Gjallarhorn is a group of musicians from Finland's west coast, also known as Ostrobothnia. This part of Finland looks across the Bothnian Sea to Sweden and the Swedish influence on the region is still extremely strong today, many years after Finland was part of the Swedish empire. Many people from this region claim Swedish, not Finnish, as their mother tongue, and some Swedish music has survived here but not in Sweden. Gjallarhorn specializes in interpreting this strain of folk music, one which is shared by both countries.
Gjallarhorn plays traditional Nordic music with well-chosen touches from other traditions. The group already has two good albums under its belt (Ranarop and Sjofn), and Grimborg continues the progression. With it, Gjallarhorn confirms its status as one of the cream of the crop in the Nordic folk scene.
Jenny Wilhelms sings with strength and clarity, often accompanying herself on violin or hardanger fiddle. Adrian Jones plays viola and mandola. Tommy Mansikka-Aho's didgeridoo might seem a novelty at first, but its drone fills the role of bagpipes. This music may have originated on the other side of the world from Australia, but the didgeridoo sounds totally at home in it. Varied percussion by David Lillkvist adds flavor and spice to the music. It is a tribute to the skill of this band that what might be disparate elements blend together perfectly. The production (by Martin Kantola and Jenny Wilhelms) is sometimes lush but never inappropriate.

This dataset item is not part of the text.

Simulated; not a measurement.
{"formula": "Gd3Sn7", "space_group": "Cmmm", "property": "surface energy and work function", "of": {"face": "(0 1 0)", "terminations": ["Gd, with Sn at 0.70 Å beneath it as cut", "2 Sn, with GdSn at 2.57 Å beneath it as cut"]}, "method": {"name": "r²SCAN on a slab", "program": "dft", "known_error": "In our r²SCAN tests on four faces of Fe and Ni, work functions were 0.25 to 1.0 eV too low, and Fe's mean surface energy matched measurement; other magnets' are untested."}, "notes": ["The slab was started in the crystal's magnetic order, and no other was tried at the face.", "The surface stress is rough: in our test on one face of a metal, it went from 0.8 to 1.9 N/m with the mesh and the thickness.", "The moments are sizes, for each element's outermost atoms, however deep those lie. Each is within a sphere whose radius is about 0.4 of its atom's shortest bond, so a change in that bond at the face changes the value by that alone.", "The cut breaks 20.4 Gd–Sn (3.31 to 3.32 Å) bonds per nm², for the two new faces together.", "The slab's two sides differ, so its energy and stress are their means, and any pair of numbers is in the order of the terminations.", "The slab is bare and stoichiometric. A learned potential (PET-OMat, with Tb for Gd) chose its cut and starting positions, from which r²SCAN relaxed it, with its middle held. A reconstruction may have been missed, and no other thickness was tried.", "The values leave out spin–orbit coupling.", "The remaining notes are on the crystal's structure and ground state.", "r²SCAN can choose the wrong magnetic order in a metal."], "structure": {"cell": {"a": 4.4, "b": 26.92, "c": 4.454}, "sites": [["Gd", "2a", 0, 0, 0], ["Gd", "4j", 0, 0.3128, 0.5], ["Sn", "2c", 0.5, 0, 0.5], ["Sn", "4i", 0, 0.2133, 0], ["Sn", "4i", 0, 0.4039, 0], ["Sn", "4j", 0, 0.0948, 0.5]], "relaxed_in": "r²SCAN", "starting_structure": "a measured one from the Crystallography Open Database", "slab": {"atoms": 20, "thickness_A": 13.5, "surface_cell": {"a": 4.45, "b": 8.8, "gamma": 90.0}}}, "values": {"mean_surface_energy_J_per_m2": 0.73, "work_function_eV": [2.72, 4.35], "mean_tensile_surface_stress_averaged_over_directions_N_per_m": 0.1, "outer_atoms_move_out_from_slab_middle_A": [{"Gd": -0.39}, {"Sn": 0.14}], "moment_within_spheres_of_topmost_atoms_μB": [{"Gd": 7.2}, {"Gd": 7.16}], "their_moment_within_spheres_in_the_crystal_μB": [{"Gd": 7.17}, {"Gd": 7.15}]}, "ground_state": {"method": "r²SCAN", "program": "dft", "energy_above_hull_meV_per_atom": 7, "magnetic_order": "antiferromagnetic"}, "run_times": {"this_property": ["The learned potential PET-OMat, first guess at the structure, which DFT may not use (20 atoms): 10 s on 4 vCPUs (AMD EPYC).", "The learned potential PET-OMat, screening and relaxations of candidate slabs, 3 runs (at most 96 atoms): from 44 s (1 face) to 3.4 min (12 faces) on 16 vCPUs (AMD EPYC), summing to 5.4 min.", "r²SCAN relaxation in a fixed cell, 4 runs (spin-polarised, cell with vacuum): from 64 s (20 atoms, 45 k-points, 5 steps) to 6.5 min (60 atoms, 15 k-points, 6 steps) on 16 vCPUs (AMD EPYC), summing to 17 min.", "r²SCAN relaxation in a fixed cell (80 atoms, 15 k-points, spin-polarised, cell with vacuum, 6 steps): 7.4 min on 32 vCPUs (AMD EPYC).", "r²SCAN single point, 8 runs (spin-polarised): from 55 s (20 atoms, 91 k-points, cell with vacuum) to 9.2 min (60 atoms, 28 k-points, cell with vacuum) on 16 vCPUs, summing to 31 min.", "r²SCAN single point (80 atoms, 28 k-points, spin-polarised, cell with vacuum): 8.2 min on 32 vCPUs (Intel Xeon).", "Together these used 22 vCPU-hours.", "These runs were for 5 cuts of its faces together."]}}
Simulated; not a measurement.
{"formula": "RbLiFe2Br8", "space_group": "C2/m", "property": "refractive index and optical absorption", "method": {"name": "r²SCAN+U+rVV10 by independent particles, moved to HSE06's gap, without excitons, local fields, phonons or spin–orbit coupling", "program": "dft", "known_error": "We have no test on magnets, and in our tests on 54 other crystals with direct gaps over 1.2 eV, it missed the refractive index measured below the gap by 3% on average."}, "notes": ["In a magnet one shift for all transitions is crude, and those within an ion's own shell, which colour many such crystals, are missing.", "The onsets share the error of HSE06's gap. In our tests on 44 magnetic insulators of 3d metals, HSE06 missed the measured gap, mostly an edge of absorption, by 0.7 eV on average, and was usually too wide.", "The remaining notes are on the crystal's structure and ground state.", "In our tests on five chlorides and bromides, the gap in r²SCAN with a U was up to 1.5 eV too narrow.", "r²SCAN+U+rVV10 can choose the wrong magnetic order, or give one to a crystal that really has none."], "values": {"refractive_index_at_long_wavelengths": 1.88, "electronic_permittivity": 3.52, "refractive_index_at_589_nm": 1.99, "refractive_index_at_589_nm_by_polarisation": {"at 27° from a": 1.97, "nearly perpendicular to the ac plane": 1.99, "at 37° from c": 2.01}, "birefringence_at_long_wavelengths": 0.029, "birefringence_at_589_nm": 0.043, "abbe_number": 7.7, "onset_of_direct_absorption_at_1_per_μm_eV": 2.95, "onset_above_band_gap_eV": 0.09, "onset_of_direct_absorption_at_10_per_μm_eV": 3.21, "direct_absorption_at_589_nm_per_μm": 0, "efficiency_of_an_ideal_solar_cell_0.5_μm_thick_by_direct_absorption_percent": 5.0}, "structure": {"cell": {"a": 10.771, "b": 7.572, "c": 9.639, "beta": 99.9}, "sites": [["Rb", "2a", 0, 0, 0], ["Li", "2c", 0, 0, 0.5], ["Fe", "4i", 0.3974, 0, 0.7121], ["Br", "4i", 0.2481, 0, 0.5054], ["Br", "4i", 0.3174, 0, 0.924], ["Br", "8j", 0.0306, 0.2506, 0.7108]], "relaxed_in": "r²SCAN+U+rVV10 (U = 2.5 eV on Fe)", "starting_structure": "a calculated one from the Alexandria database"}, "ground_state": {"method": "r²SCAN+U+rVV10", "program": "dft", "energy_above_hull_meV_per_atom": 35, "magnetic_order": "antiferromagnetic"}, "notes_on_the_results": {"notes": ["Every transition is moved up by 0.80 eV, which makes the least direct gap 2.94 eV, as in HSE06. The band gap in HSE06 is 2.86 eV, and without phonons nothing is absorbed between the two.", "The transition across r²SCAN+U+rVV10's least direct gap is forbidden or nearly so: its Kane energy 2|p|²/m is under 0.01 eV. No transition at that point up to 3.0 eV higher has a mean Kane energy of 1 eV.", "The polarisations' onsets lie close together: their spread, from where one reaches 1 per μm to where all do, is 0.04 eV.", "Up to 10 eV, the mean ε₂, smoothed by 0.1 eV, has peaks of 4.2 at 3.5 eV, 1.5 at 5.4 eV, 2.9 at 6.4 eV and 4.4 at 9.6 eV.", "Sunlight (AM1.5G) offers 2.7 mA/cm² above the band gap of 2.86 eV, of which a film 500 nm thick on a mirror, with no reflection at its front, absorbs 2.1 by direct transitions. With only the radiative loss of a perfect absorber with that gap, a film's efficiency would be 5.0%."]}, "run_times": {"this_property": ["HSE06 single point with band energies (24 atoms, 12 k-points, bands at 5 k-points, spin-polarised): 94 s on 32 vCPUs (Intel Xeon).", "r²SCAN+U+rVV10 single point with independent-particle optics (24 atoms, 54 k-points, 254 bands, k·p interpolation between the k-points, spin-polarised): 5.5 min on 16 vCPUs (Intel Xeon).", "r²SCAN+U+rVV10 single point with independent-particle optics (24 atoms, 54 k-points, 1 k-point for the optics, 67 empty bands, spin-polarised): 82 s on 16 vCPUs (Intel Xeon).", "Together these used 2.7 vCPU-hours."]}}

Grimborg includes versions of several songs that have been previously recorded, both by Gjallarhorn and by other Nordic musicians. These new versions hold their own. It takes guts to record a version of "Vallevan" when that ballad has been done by the legendary Lena Willemark and Groupa, but Wilhelms and company are more than up to the task. Their reinventions of songs prevously recorded on their own albums are genuine reworkings, not inferior retreads. The versions of "Herr Olof" that appear on Ranarop and Grimborg are very different in arrangement and mood.
Most tracks are ballads; there are a few instrumentals as well. The spine-tingling "Kulning" is Wilhelms' extended session of traditional herding calls. The strongest cuts are the songs, where Wilhelms' voice floats over the instruments, often to hypnotic effect.
Gjallarhorn has gone from being a group that interprets old songs in a mostly traditional manner to a group that uses traditional music as a springboard for its own creativity and vision. The group's use of non-Nordic instruments and unusual arrangements creates dreamy soundscapes that invite the listener to get lost in them. It is an invitation worth accepting.